A few months ago, I published a video of a completely automatic launch to orbit in KSP. I’ve gotten a few questions about it in the comments, so I’ll try to answer them here in bulk.

Basic Tech

The software runs on kOS, a KSP plugin and scripting language that gives you access to the spaceship and most of the KSP world. My KSP save runs at twice the scale of the stock game, making it a bit more expensive to get to orbit, but makes single-burn to orbit launches closer to real-life launches.

A launch is made of five main phases.

  1. Liftoff and vertical ascent: the rocket holds a purely vertical altitude, to gain some vertical speed and clear the launch pad.

  2. Pitch & Roll programme: the rocket rolls towards the launch azimuth that matches the target orbit’s inclination, and pitches down to a set angle over a set duration. The angle and duration are given as parameters, and depend a lot on the rocket’s Thrust/Weight ratio and the orbit insertion altitude.

  3. Zero-alpha boost phase: the rocket follows its velocity vector to keep the angle of attack close to 0° and avoid instabilities. This lasts until the first stages depletes its fuel. Depending on the profile, the acceleration can be limited by throttling towards the burn’s end.

  4. Staging: stage separation is commanded, followed by a few seconds of RCS firing to push the second stage away. The second stage then ignites its engine and waits to be out of the tick layers of the atmosphere to get rid of the payload fairing if there is one.

  5. Closed-loop guidance kicks in. I implemented a version of the Powered Explicit Guidance algorithm, which was developed for the Space Shuttle. The algorithm tries to solve for a pitch, a pitch rate and a burn time based on the current state vector (velocity and location) to achieve the target orbit (defined by a target velocity and location).

FAQ

How do you figure out what time each event occurs, and especially, how do you calculate the pitch timetable?

The timing of the launch is a mix of controlled and automatic events. The pitch programme’s start time, angle and duration are variables set by me before the launch. Other events (throttle reduction around Mach 1, staging, SECO) are triggered automatically by the autopilot on certain conditions like fuel depletion, velocity or on reaching the target orbit.

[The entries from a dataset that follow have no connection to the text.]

First-principles data

1. WTi3O8 in Immm, No. 71: r2SCAN lattice parameter along the a axis 5.948 angstrom, lattice constant b 6.537 angstrom, lattice constant c 6.630 angstrom, theoretical density 5.867 g/cm3, mean nearest-neighbour (NN) spacing 1.967 angstrom, shortest W–neighbor distance in the first coordination shell 1.969 angstrom
2. PuGe3 in Pm-3m, No. 221: PBEsol (remark: not the ground state) lattice parameter along the a axis 4.182 angstrom, theoretical density 10.48 g/cm3, mean nearest-neighbour (NN) spacing 2.957 angstrom [measured: a = 4.223 Å (cubic), density 10.07 g/cm³ (AuCu3 type, X-ray)]
3. NiPdIn2 in Pmm2, No. 25, (001) in-plane biaxial strain of -1%: r2SCAN lattice parameter along the a axis 3.182 angstrom, lattice constant b 4.473 angstrom, lattice constant c 13.63 angstrom, theoretical density 10.13 g/cm3, mean nearest-neighbour (NN) spacing 2.719 angstrom, shortest Ni–neighbor distance in the first coordination shell 2.672 angstrom
4. Sn3Pb3S2Te4 in Pm: HSE06 lattice parameter along the a axis 7.671 angstrom, lattice constant b 4.413 angstrom, lattice constant c 11.05 angstrom, theoretical density 6.888 g/cm3, mean nearest-neighbour (NN) spacing 2.908 angstrom, lattice angle β of the conventional cell 90.38 °
5. Ta5Mn in Cmmm, No. 65, (001) in-plane biaxial strain of -1.5%: r2SCAN lattice parameter along the a axis 4.550 angstrom, lattice constant b 13.40 angstrom, lattice constant c 3.265 angstrom, theoretical density 16.00 g/cm3, mean nearest-neighbour (NN) spacing 2.718 angstrom, shortest Ta–neighbor distance in the first coordination shell 2.639 angstrom
6. Sc4As3 in R-3m, No. 166, under 4 GPa: r2SCAN lattice parameter along the a axis 3.929 angstrom, lattice constant c 31.89 angstrom, theoretical density 4.726 g/cm3, mean nearest-neighbour (NN) spacing 2.629 angstrom, mean first-shell distance ⟨R⟩ for the Sc site 2.682 angstrom
7. TaOsAgO6 in P312, -1% biaxial strain in the (0001) plane: r2SCAN lattice parameter along the a axis 5.176 angstrom, lattice constant c 4.861 angstrom, theoretical density 8.468 g/cm3, mean nearest-neighbour (NN) spacing 1.994 angstrom, shortest Ag–neighbor distance in the first coordination shell 2.338 angstrom, maximum first-shell Ag–neighbour separation r_max 2.338 angstrom
8. LiGaPb2O6 in P-31m, No. 162: r2SCAN lattice parameter along the a axis 5.387 angstrom, lattice constant c 4.701 angstrom, theoretical density 8.252 g/cm3, mean nearest-neighbour (NN) spacing 2.054 angstrom
9. γ′-TiCo3, +0.75% [111] uniaxial strain: PBEsol lattice parameter along the a axis 3.554 angstrom, theoretical density 8.313 g/cm3, mean nearest-neighbour (NN) spacing 2.506 angstrom, shortest Ti–neighbor distance in the first coordination shell 2.506 angstrom, maximum first-shell Ti–neighbour separation r_max 2.520 angstrom, ⟨ε_⊥⟩ -0.080 % [measured: unstrained TiCo3 (cubic, Pm-3m): a = 3.613 Å]
10. LaRuPbSi in P21/m, No. 11, +2% [010] uniaxial strain: r2SCAN lattice parameter along the a axis 4.530 angstrom, lattice constant b 4.504 angstrom, lattice constant c 9.073 angstrom, theoretical density 8.713 g/cm3, mean nearest-neighbour (NN) spacing 2.631 angstrom, shortest Si–neighbor distance in the first coordination shell 2.368 angstrom
11. Ag3P11 in Cm, No. 8, under 4.5 GPa: HSE06 lattice parameter along the a axis 12.80 angstrom, lattice constant b 7.422 angstrom, lattice constant c 6.476 angstrom, theoretical density 4.096 g/cm3, mean nearest-neighbour (NN) spacing 2.220 angstrom, shortest Ag–neighbor distance in the first coordination shell 2.430 angstrom [measured: Ag3P11 (monoclinic, Cm) at ambient pressure: density 3.88 g/cm³ (X-ray density, X-ray diffraction)]
12. Mg2Cu4SiGeS6Se2 in Cm, at 5 GPa: r2SCAN lattice parameter along the a axis 10.22 angstrom, lattice constant b 7.619 angstrom, lattice constant c 7.621 angstrom, theoretical density 4.216 g/cm3, mean nearest-neighbour (NN) spacing 2.232 angstrom, shortest Mg–neighbor distance in the first coordination shell 2.398 angstrom
13. C12F8N4S2 in C2/m, at 3 GPa: r²SCAN+D3(BJ) lattice parameter along the a axis 9.832 angstrom, lattice constant b 5.769 angstrom, lattice constant c 10.16 angstrom, theoretical density 2.401 g/cm3, mean nearest-neighbour (NN) spacing 1.355 angstrom, shortest F–neighbor distance in the first coordination shell 1.298 angstrom
14. SiO2 in P1, No. 1: PBEsol lattice parameter along the a axis 4.938 angstrom, lattice constant b 7.110 angstrom, lattice constant c 7.120 angstrom, theoretical density 1.927 g/cm3, mean nearest-neighbour (NN) spacing 1.622 angstrom, minimum nearest-neighbour distance for Si 1.611 angstrom [measured: density 2.281 g/cm³ (α-tridymite, triclinic (pseudo-orthorhombic))]
15. AgCuAl2S4 in I-42m, No. 121: HSE06 lattice parameter along the a axis 5.294 angstrom, lattice constant c 11.35 angstrom, theoretical density 3.693 g/cm3, mean nearest-neighbour (NN) spacing 2.314 angstrom, shortest Al–neighbor distance in the first coordination shell 2.275 angstrom, maximum first-shell Al–neighbour separation r_max 2.275 angstrom
16. C10H7F2N3O in P-1, No. 2, under 1.5 GPa: HSE06+D3 lattice parameter along the a axis 4.616 angstrom, lattice constant b 9.541 angstrom, lattice constant c 10.16 angstrom, theoretical density 1.732 g/cm3, mean nearest-neighbour (NN) spacing 1.184 angstrom, shortest N–neighbor distance in the first coordination shell 1.316 angstrom
17. Ni2AgCu2Al5 in C2/m, No. 12: r2SCAN lattice parameter along the a axis 12.10 angstrom, lattice constant b 4.039 angstrom, lattice constant c 6.813 angstrom, theoretical density 5.799 g/cm3, mean nearest-neighbour (NN) spacing 2.446 angstrom, lattice angle β of the conventional cell 123.1 °
18. In4GaP3As2 in Imm2, No. 44, (001) in-plane biaxial strain of +2%: HSE06 lattice parameter along the a axis 4.247 angstrom, lattice constant b 21.33 angstrom, lattice constant c 5.751 angstrom, theoretical density 4.921 g/cm3, mean nearest-neighbour (NN) spacing 2.520 angstrom, shortest Ga–neighbor distance in the first coordination shell 2.396 angstrom
19. Ti4TaC5 in I4/m, No. 87, under 5 GPa: r2SCAN lattice parameter along the a axis 6.849 angstrom, lattice constant c 4.335 angstrom, theoretical density 7.063 g/cm3, mean nearest-neighbour (NN) spacing 2.150 angstrom, shortest Ti–neighbor distance in the first coordination shell 2.146 angstrom, maximum first-shell Ti–neighbour separation r_max 2.177 angstrom
20. C6FI2N3O6 in C2, No. 5, +2% [001] uniaxial strain: HSE06+D3 lattice parameter along the a axis 10.90 angstrom, lattice constant b 8.742 angstrom, lattice constant c 6.506 angstrom, theoretical density 2.599 g/cm3, mean nearest-neighbour (NN) spacing 1.372 angstrom, shortest F–neighbor distance in the first coordination shell 1.315 angstrom
21. double perovskite Sr2CoNbO6 in Fm-3m, No. 225: r2SCAN lattice parameter along the a axis 7.770 angstrom, theoretical density 5.991 g/cm3, mean nearest-neighbour (NN) spacing 2.085 angstrom
22. MnFe8Pt2Ni in Pmm2, No. 25: PBEsol (remark: doubtful) lattice parameter along the a axis 3.574 angstrom, lattice constant b 3.633 angstrom, lattice constant c 10.78 angstrom, theoretical density 11.28 g/cm3, mean nearest-neighbour (NN) spacing 2.490 angstrom
23. In2BiSb in P21/m: PBEsol lattice parameter along the a axis 4.810 angstrom, lattice constant b 4.874 angstrom, lattice constant c 9.675 angstrom, theoretical density 8.206 g/cm3, mean nearest-neighbour (NN) spacing 3.046 angstrom, lattice angle β of the conventional cell 90.00 °
24. La2FeRhGe4 in Amm2, +1.5% biaxial strain in the (010) plane: r2SCAN lattice parameter along the a axis 4.244 angstrom, lattice constant b 4.213 angstrom, lattice constant c 18.18 angstrom, theoretical density 7.430 g/cm3, mean nearest-neighbour (NN) spacing 2.643 angstrom, shortest La–neighbor distance in the first coordination shell 3.243 angstrom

The pitch programme is very simple: I give the programme the start and end time as well as the pitch angle, and the autopilot commands the pitch to move from 0° to the target angle over the duration of the programme. Finding the angle, start time and duration is trickier, and so far I’ve always started with a programme pitching by 12° from ~T+20s to ~T+50s. From there, the only method I have is trial and error. As a rule of thumb, a vehicle with more power or going to a lower orbit will start the pitch kick earlier, and pitch harder (my Atlas V look-alike with four solid boosters pitches by 28° from T+4s to T+30s on launches to 130km*130km orbits).

A good sign that I’ve found a good pitch programme is when the second stage corrects very little its attitude when closed-loop guidance kicks in. In the future, I want to write a simulation tool that runs multiple iterations to try and find the optimum pitch programme (probably by minimising propellant use in the upper stage).

Can this take a rocket to an arbitrary orbit at any inclination?

It can, with a few constraints. The obvious one is that you can’t reach an inclination lower than the launch site’s latitude, but it shouldn’t be an issue in stock KSP since the space centre is located spot on the equator.

Inclination targeting is pretty tricky. The first version of the code would just compute a launch azimuth from the target inclination and just go with the velocity vector after the pitch and roll programme. The current version uses a modified version of BriarAndRye’s instantaneous azimuth calculations: the function returns the heading to burn at to reach the exact inclination by the time the upper stage reaches orbit insertion.

As far as orbit altitude is concerned, it depends a lot on the rocket, how much fuel the upper stage carries, and the upper stage’s thrust/weight ratio. as in real life, most launches target a low periapsis and an apoapsis close to the target orbit’s. If needed, the upper stage can finalise the orbit with a second burn, or let the spacecraft handle it.

Could you share your code?

You can download the three files (PEG & Launch library, inclination control and an example rocket script). It’s ugly and full of global variables (I should really do something about that) but it works. And seeing your upper stage guide itself pulling the same moves at Atlas V’s Centaur is pretty cool.